If you take a look at how GBP/AUD has been doing between October 2016 and March 2018 you might think Brexit never happened. The British pound rallied from as low as 1.5322 to 1.8509 against the Australian dollar, gaining almost 21% in those 18 months. As of this writing, the pair is hovering around 1.7720, but is this just a short-term dip that should be viewed as a buying opportunity or the beginning of a bigger selloff the bulls are not prepared for? The Elliott Wave analysis of the daily chart of GBP/AUD helps us find the answer to this question.
It allows us to take a step back and see the structure of the price development since the top at 2.2405 registered in August 2015. The decline to 1.5322 is a textbook five-wave impulse, where the sub-waves of wave 3 are also clearly visible. According to the theory, every impulse is followed by a correction of three waves in the other direction, so naturally, once wave 5 of (1/A) was over it was time for a significant recovery in wave (2/B). That is what we believe has been in progress between 1.5322 and 1.8509. Wave (2/B) took the shape of a corrective combination between a simple a-b-c zigzag in wave W and a w-x-y double zigzag in wave Y. The corrective pattern has been developing within the parallel lines of a channel, whose upper line was strong enough to discourage the bulls and put pressure on GBP/AUD again.

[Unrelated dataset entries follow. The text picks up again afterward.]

DFT results

Within rev-vdW-DF2//r2SCAN+rVV10, the reaction Al* + 3 F* + NH3(g) → Al vacancy + AlF3(NH3)(g) at a top Al atom (originally bonded to 5 F) on α-AlF3(01-12) (CN = 5 site) (cell area 1.92 nm²) (remark: not checked against measurements) is found to have an overall reaction energy per atom removed of 3.06 eV.

The reaction Al* + 3 F* + 2 HBr(g) → Al vacancy + AlFBr2(g) + 2 HF(g) at a top Al atom (originally bonded to 3 O and 3 F) on fluorinated α-Al2O3 (0001) surface with an F coverage of 15.3 nm⁻² (cell area 1.37 nm²) was studied in ωB97M-V//r2SCAN+rVV10 (remark: r2SCAN+rVV10 missed its lab check on which materials etch), where its overall reaction energy per atom removed equals 5.10 eV.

DFT results

| formula | symmetry | functional | remark | highest optical phonon frequency at Γ [cm⁻¹] |
|---|---|---|---|---|
| AuCu₂Pt | F4̄3m | EAM (force field) | without LO-TO splitting | 195 |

Pd₂CdHg₃Al₂ [Pm] by PBEsol -> mean bond length at the Cd site for 10-fold coordination 3.011 Å, mean bond length at the Hg site for 10-fold coordination 2.963 Å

If this count is correct, there is a 5-3 wave cycle pointing to the south on the daily chart of GBP/AUD, which suggests another major selloff in wave (3/C) should be expected from now on. The odds are heavily in the bears’ favor, giving them a good chance to drag the pair down to a new multi-year low and breach 1.5300. The last time GBP/AUD traded below this figure was five years ago – in May 2013.